Tuesday, November 5, 2013

Whenever You Helped the Least of These: A Love Story (Pt. 3 of 7)

 Syrian couple's bond unlike many others in Middle East

By Jimmy Patterson

    ZARQA, Jordan — To reach Azhar and Halah’s front door in Zarqa, a visitor must squeeze through a narrow space between two buildings, perhaps no more than three-feet wide, cross a damp alley where water drips from a pipe above and runs under foot into a drainage ditch, and duck under a staircase where a non-descript heavy, metal door waits. Inside, the home smells musty. It is dim and non-descript. There is no furniture. When visitors arrive, they remove their shoes, and one of the couple’s children pulls out a mattress, little more than a piece of foam, covered with a gently-worn sheet. The guests in the home lean back against a living room wall for comfort, and listen as the couple begins their story.
   Azhar and Halah’s history is unlike many of the other refugees who have come from Syria since the fighting took over their once-peaceful country in the Middle East.
   Back home, Azhar drove a taxi on a regular route from Syria to Saudi Arabia, a long trip across an often bleak desert region. He met Halah on one of those drives and they ended up getting married — and that is where their story takes a turn that many here do not.
   “I am 24,” Azhar said.
   “I am 33,” Halah added.

    Marriages in which the woman is older than the man are uncommon in the Arabic world.
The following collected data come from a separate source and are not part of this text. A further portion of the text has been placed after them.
Crystal	Symmetry	Functional	Result
Ti3Pd4P4	Pm	r2SCAN	intraband plasma frequency 1.09 eV; Fermi-surface rms average of v_F 1.89 ×10⁵ m/s; figure of merit ρ_0λ 87.4 ×10⁻¹⁶ Ω m²; lowest Drude plasma frequency 0.90 eV; largest principal plasma frequency 1.35 eV; resistivity–mean free path product along the best axis 63.9 ×10⁻¹⁶ Ω m²
C19H16N2O4	P1	r²SCAN+rVV10	electron effective mass along a 3.0 m₀; effective electron mass at 2° to the [01−1] direction 10 m₀
HoErAc2O6	P2_1/c	r2SCAN	formation energy per atom -3.80 eV atom⁻¹
Ca2Ag5Zn4	Fmmm	r2SCAN	absolute value of the nuclear quadrupole coupling constant of zinc 12.4 MHz; max. NQR freq. (Zn) 3.68 MHz
VMoRh6	P-6m2	r2SCAN	volume 13.7 Å3/atom
LaY3Sc4O12	Pm	r2SCAN	second-order elastic constant C46 -3.5 GPa
Sr2La2MgRu3O12	P2_1/c	HSE06	calculated minimum direct band gap 0.98 eV
C8H2O4Cl4	P2_1/c	r²SCAN+rVV10 shifted to the HSE06 gap	n (λ = 589 nm, E at 36° to a) 1.76; refractive index along the b axis at 589 nm 1.84; principal refractive index at 589 nm (axis inclined 50° to c) 2.02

Even more unusual is the couple’s reason for getting married. But their reason was universal.
   “We fell in love,” Halah said.
   Many marriages here start at much earlier ages for women and are often arranged by families as part of cultural tradition.
   “When we got married,” Azhar said, “even our friends were not OK with it.”
   The couple asked not to be photographed. Their names are changed at Azhar’s request. At 24, he is at the age when many young men are forced into fighting. And Azhar does not want to fight.
   The couple’s two children, Haytham, Arabic for young hawk, and Ru’a, which means “dreams and visions” in their native tongue, have grown very fond of the schooling being offered them as part of Catholic Relief Services’ and Caritas’ informal education program. The program is operated in Jordanian classrooms each afternoon and this year has been funded by a generous donation by a small group of Midlanders. Haytham, especially, loves learning and, according to his father, talks of the subjects and his school day every night and into the next morning.
   Azhar’s top priority now is keeping his family fed, safe and warm. He is grateful to the goodness of the Jordanian people that have welcomed him and his fellow countrymen, but remains discouraged about being supplanted from the home he loved so much. Both he and Halah lived in Daraa, a small town that was the starting point of the uprising against the Assad regime in 2011.
   The family, despite its appreciation of the kindnesses received in Jordan, only wants to return home.
   “Even if we are living here, we are not living. Only eating and sleeping. Syria is my home,” Azhar said. “I am not sad because I lost my home but because of what has happened to Syria.”
   The young man’s grief is not only for the physical destruction that has toppled his country, but for the division it seems to have created among his fellow Syrians who, so recently, lived peacefully side by side.
   Halah said she would rebuild Daraa if only she was allowed to return to her country. She would tend her garden and clean their home, which was four times the size of the space they are renting in Zarqa.
   Despite the couple’s obvious love for each other, differences exist between them. Halah remains hopeful the fighting will end soon. Azhar believes peace is not at hand, if it happens at all.
   “We are losing hope for going back,” Azhar said. “At the beginning we had hope. Now I see no hope. We thought we might be here two months. That was many months ago.”
   Halah smiles briefly. She is asked about her hopes with the coming of each new day.
   “I still wake up with a smile on my face,” she said.